David Harvey On The Future of the Commons
In a piece for the Winter 2011 issue of Radical History Review, David Harvey argues that the real problem demanding our attention is private property, not the commons itself.
I have lost count of the number of times I have seen Garrett Hardin's classic article,"The Tragedy of the Commons,"cited as an irrefutable argument for the superior efficiency of private property rights with respect to land and resource uses and, therefore, as an irrefutable justification for privatization. This mistaken reading in part derives from Hardin's appeal to the metaphor of cattle, under the private ownership of several individuals concerned with maximizing their individual utility, pastured on a piece of common land. If the cattle were held in common, of course,the metaphor would not work.
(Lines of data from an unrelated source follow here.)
compound & system & functional & remark & result \\
\hline
one Mg atom filling a monovacancy 1.8 Å beneath the Cu(100) surface & - & rev-vdW-DF2 & this method missed its lab check on pure metals & Mg_Cu defect formation energy with chemical potentials from solid Mg and solid Cu -0.15 eV; energy of segregation from the corresponding site 5.4 Å deep to this site (negative if favorable) -0.02 eV \\
Si-terminated MnP-type RhSi(011) with one Si atom replaced by Pt at a depth of 1.4 Å & off-site relaxation of Pt, indices for a cell with b < a < c & BEEF-vdW on rescaled rev-vdW-DF2 geometries & the same calculation in rev-vdW-DF2 missed its lab check on pure metals & Pt_Si defect formation energy with chemical potentials from solid Pt and solid Si 2.19 eV; energy of segregation from the corresponding site 4.2 Å deep to this site (negative if favorable) -0.71 eV \\
Ru in place of one Ir atom in the top plane of the Ir(100) surface & - & r2SCAN+rVV10 on rescaled rev-vdW-DF2 geometries & the same calculation in rev-vdW-DF2 missed its lab check on pure metals; the real surface reconstructs, unlike this one & Ru_Ir defect formation energy with chemical potentials from solid Ru and solid Ir 0.13 eV; energy of segregation from the corresponding site 3.8 Å deep to this site (negative if favorable) 0.24 eV \\
Al substituting for one Si atom at a depth of 5.3 Å in Si-terminated ZrSi2(021) & axes c < a < b & BEEF-vdW on rescaled rev-vdW-DF2 geometries & the same calculation in rev-vdW-DF2 missed its lab check on pure metals & Al_Si defect formation energy with chemical potentials from solid Al and solid Si 0.28 eV \\
B_Si defect in the topmost plane of the Si-terminated (011) surface of PtSi & lattice parameters b < a < c & RPBE on rescaled rev-vdW-DF2 geometries & the same calculation in rev-vdW-DF2 missed its lab check on pure metals & ΔE_sub (B from BH3(g) − 3/2 H2(g), Si to Si(s)) 0.27 eV; energy of segregation from the corresponding site 5.1 Å deep to this site (negative if favorable) -0.28 eV \\
O in place of one Ti atom 4.2 Å below the Si-terminated C49-TiSi2(021) surface & axes a < c < b, O relaxes off the site & rev-vdW-DF2 & this method missed its lab check on pure metals; the real surface would probably be partly covered by its own adatoms & E_f(O_Ti) referenced to H2O(g) − H2(g) and solid Ti 3.40 eV; energy of segregation from the corresponding site 4.5 Å deep to this site (negative if favorable) 0.10 eV \\
As substituting for one Ni atom at a depth of 1.4 Å in Al-terminated NiAl(100) & - & rev-vdW-DF2 & this method missed its lab check on pure metals; the clean slab may be magnetic; metastable, as the impurity lies over 1 eV lower away from the site & E_f(As_Ni) vs. AsH3(g) − 3/2 H2(g) and FM solid Ni 1.55 eV \\
Ag substituting for one Nb atom at a depth of 4.1 Å in Si-terminated NbSi2(10-12) & - & BEEF-vdW on rescaled rev-vdW-DF2 geometries & the same calculation in rev-vdW-DF2 missed its lab check on pure metals & Ag_Nb defect formation energy with chemical potentials from solid Ag and solid Nb 3.74 eV \\
substitutional I atom in the top layer of Ru(10-10) & off-site relaxation of I & rev-vdW-DF2 & this method missed its lab check on pure metals; metastable, as the impurity lies lower away from the site & reaction energy for substituting I for Ru, consuming HI(g) and yielding ½ H2(g) and Ru(s) -1.35 eV; energy of segregation from the corresponding site 4.6 Å deep to this site (negative if favorable) -4.99 eV \\
Ga in place of one Al atom 1.1 Å below the Al-terminated Al3Ta(110) surface & - & rev-vdW-DF2 & this method missed its lab check on pure metals & ΔE_sub (Ga from GaH3(g) − 3/2 H2(g), Al to Al(s)) -1.44 eV; energy of segregation from the corresponding site 4.0 Å deep to this site (negative if favorable) 0.00 eV \\
one copper atom incorporated on the aluminum sublattice of CoAl at 4.1 Å below the Al/Co-terminated (110) face & - & RPBE on rescaled rev-vdW-DF2 geometries & the same calculation in rev-vdW-DF2 missed its lab check on pure metals & Cu_Al defect formation energy with chemical potentials from solid Cu and solid Al 1.75 eV \\
substitutional Al on the Ni site in amorphous Ni60Nb40 & average over sites & r2SCAN meta-GGA & not checked against measurements; a learned potential made the glass; only 2 sites gave a value & substitutional formation energy referenced to bulk Al and bulk Ni -0.23 eV \\
substitutional W on the Ru site in amorphous Ru37Ta37N26 & average over sites & RPBE on r2SCAN geometries & not checked against measurements; a learned potential made the glass; only 2 sites gave a value & substitutional formation energy referenced to bulk W and bulk Ru 0.64 eV \\
one oxygen atom incorporated on the nickel sublattice of NiSi at 0.3 Å below the Ni/Si-terminated (111) face & off-site relaxation of O, indices for a cell with b < a < c & RPBE on rescaled rev-vdW-DF2 geometries & the same calculation in rev-vdW-DF2 missed its lab check on pure metals & O-for-Ni replacement energy (reservoirs: gaseous H2O minus H2, ferromagnetic bulk Ni) 0.52 eV \\
single W impurity on a lattice site in the uppermost plane of the stepped (211) surface of Rh & - & RPBE on rescaled rev-vdW-DF2 geometries & the same calculation in rev-vdW-DF2 missed its lab check on pure metals & W_Rh defect formation energy with chemical potentials from solid W and solid Rh 0.06 eV; energy of segregation from the corresponding site 4.5 Å deep to this site (negative if favorable) 0.94 eV \\
one magnesium atom incorporated on the aluminum sublattice of RhAl at 4.3 Å below the Al/Rh-terminated (110) face & - & r2SCAN+rVV10 on rescaled rev-vdW-DF2 geometries & the same calculation in rev-vdW-DF2 missed its lab check on pure metals & Mg_Al defect formation energy with chemical potentials from solid Mg and solid Al 0.86 eV \\
iodine substituting for a single silicon atom 3.5 Å beneath the nickel-terminated (100) surface of delta-Ni2Si & off-site relaxation of I, indices for a cell with b < a < c & rev-vdW-DF2 & this method missed its lab check on pure metals; the clean slab may be magnetic; a host atom moved far off its site & reaction energy for substituting I for Si, consuming HI(g) and yielding ½ H2(g) and Si(s) 3.40 eV \\
single Ga_Si defect 2.5 Å beneath the Si-terminated t-MoSi2(112) surface & - & RPBE on rescaled rev-vdW-DF2 geometries & the same calculation in rev-vdW-DF2 missed its lab check on pure metals & ΔE_sub (Ga from GaH3(g) − 3/2 H2(g), Si to Si(s)) -0.41 eV; energy of segregation from the corresponding site 4.4 Å deep to this site (negative if favorable) 0.07 eV \\
I in place of one Co atom in the top plane of the ferromagnetic Co(0001) surface & off-site relaxation of I & BEEF-vdW on rescaled rev-vdW-DF2 geometries & the same calculation in rev-vdW-DF2 missed its lab check on pure metals & substitutional defect formation energy E_f (I source: gaseous HI − ½ H2, Co sink: ferromagnetic solid Co) -1.03 eV; energy of segregation from the corresponding site 4.0 Å deep to this site (negative if favorable) -4.02 eV \\
W_Si in the topmost plane of tetragonal WSi2(112) (Si termination) & - & BEEF-vdW on rescaled rev-vdW-DF2 geometries & the same calculation in rev-vdW-DF2 missed its lab check on pure metals & W_Si defect formation energy with chemical potentials from solid W and solid Si 2.44 eV; energy of segregation from the corresponding site 4.4 Å deep to this site (negative if favorable) 0.11 eV \\
F_Al defect 5.5 Å beneath the Al-terminated (110) surface of γ-TiAl & (hkl) based on the 4-atom cell, F displaced from the site after relaxation & BEEF-vdW on rescaled rev-vdW-DF2 geometries & the same calculation in rev-vdW-DF2 missed its lab check on pure metals & reaction energy for substituting F for Al, consuming HF(g) and yielding ½ H2(g) and Al(s) 1.83 eV \\
one O atom filling a monovacancy 2.2 Å beneath the Nb(110) surface & off-site relaxation of O & RPBE on rescaled rev-vdW-DF2 geometries & the same calculation in rev-vdW-DF2 missed its lab check on pure metals; metastable, as a structure with a displaced host atom lies lower & E_f(O_Nb) referenced to H2O(g) − H2(g) and solid Nb 1.03 eV; energy of segregation from the corresponding site 4.6 Å deep to this site (negative if favorable) 0.29 eV \\
S substituting for one Co atom at a depth of 3.8 Å in Si-terminated CoSi2(111) & - & r2SCAN+rVV10 on rescaled rev-vdW-DF2 geometries & the same calculation in rev-vdW-DF2 missed its lab check on pure metals; the thin clean slab is slightly more stable with its upper planes slid & S-for-Co replacement energy (reservoirs: gaseous H2S minus H2, ferromagnetic bulk Co) 1.88 eV \\
O substituted for one Ta atom 0.9 Å beneath the N-terminated (10-11) surface of ε-TaN & off-site relaxation of O & BEEF-vdW on rescaled rev-vdW-DF2 geometries & the same calculation in rev-vdW-DF2 missed its lab check on pure metals; a host atom moved far off its site; metastable, as the impurity lies over 1 eV lower away from the site & E_f(O_Ta) referenced to H2O(g) − H2(g) and solid Ta 2.07 eV \\
Nb substituting for one Si atom at a depth of 3.0 Å in Si-terminated NiSi2(111) & - & RPBE on rescaled rev-vdW-DF2 geometries & the same calculation in rev-vdW-DF2 missed its lab check on pure metals & Nb_Si defect formation energy with chemical potentials from solid Nb and solid Si 0.39 eV; energy of segregation from the corresponding site 4.6 Å deep to this site (negative if favorable) -0.21 eV \\
Al/Sc-terminated Al3Sc(111) with one Sc atom 4.9 Å below the surface replaced by Pd & - & rev-vdW-DF2 & this method missed its lab check on pure metals & Pd_Sc defect formation energy with chemical potentials from solid Pd and solid Sc 1.25 eV \\
Mg in place of one Ta atom in the top plane of the Ta(110) surface & - & rev-vdW-DF2 & this method missed its lab check on pure metals & Mg_Ta defect formation energy with chemical potentials from solid Mg and solid Ta -0.11 eV; energy of segregation from the corresponding site 4.6 Å deep to this site (negative if favorable) -1.17 eV \\
Hf in place of one Co atom 3.0 Å below the Co/Si-terminated CoSi(100) surface & - & r2SCAN+rVV10 on rescaled rev-vdW-DF2 geometries & the same calculation in rev-vdW-DF2 missed its lab check on pure metals; the slab may have a lower magnetic state; the clean slab may be magnetic & substitution energy of Hf for Co relative to solid Hf and ferromagnetic bulk Co 1.65 eV \\
W substituting for one Al atom at a depth of 5.4 Å in Al-terminated Al3Ti(110) & - & r2SCAN+rVV10 on rescaled rev-vdW-DF2 geometries & the same calculation in rev-vdW-DF2 missed its lab check on pure metals & W_Al defect formation energy with chemical potentials from solid W and solid Al 1.60 eV \\
V on W's site in amorphous WN & mean over sites & RPBE on r2SCAN geometries & not checked against measurements; a learned potential made the glass & substitutional formation energy referenced to bulk V and bulk W -1.33 eV \\
Ti substituting for one Ta atom at a depth of 1.2 Å in Si-terminated TaSi2(10-12) & - & RPBE on rescaled rev-vdW-DF2 geometries & the same calculation in rev-vdW-DF2 missed its lab check on pure metals & Ti_Ta defect formation energy with chemical potentials from solid Ti and solid Ta -0.34 eV; energy of segregation from the corresponding site 4.2 Å deep to this site (negative if favorable) -0.18 eV \\
Zr_Al defect in the topmost plane of the Al-terminated (100) surface of RuAl & - & BEEF-vdW on rescaled rev-vdW-DF2 geometries & the same calculation in rev-vdW-DF2 missed its lab check on pure metals & Zr_Al defect formation energy with chemical potentials from solid Zr and solid Al -0.07 eV; energy of segregation from the corresponding site 5.8 Å deep to this site (negative if favorable) -0.01 eV \\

It would then be clear that it was private property in cattle and individual utility-maximizing behavior that lay at the heart of the problem. But none of this was Hardin's fundamental concern. His preoccupation was population growth. The personal decision to have children would, he feared, lead eventually to the destruction of the global commons (a point that Thomas Malthus also argued). The private, familial nature of the decision was the crucial problem. The only solution, in his view, was authoritarian regulatory population control. I cite Hardin's logic here to highlight the way that thinking about the commons itself has been enclosed all too often in a far too narrow set of presumptions, largely driven by the example of the land enclosures that occurred in Britain from the sixteenth century onward. As a result, thinking has often polarized between rivate-property solutions or authoritarian state intervention. From a political perspective, the whole issue has been clouded over by a gut reaction either for or against enclosure, typically laced with hefty doses of nostalgia for a once-upon-a-time, supposedly moral economy of common action.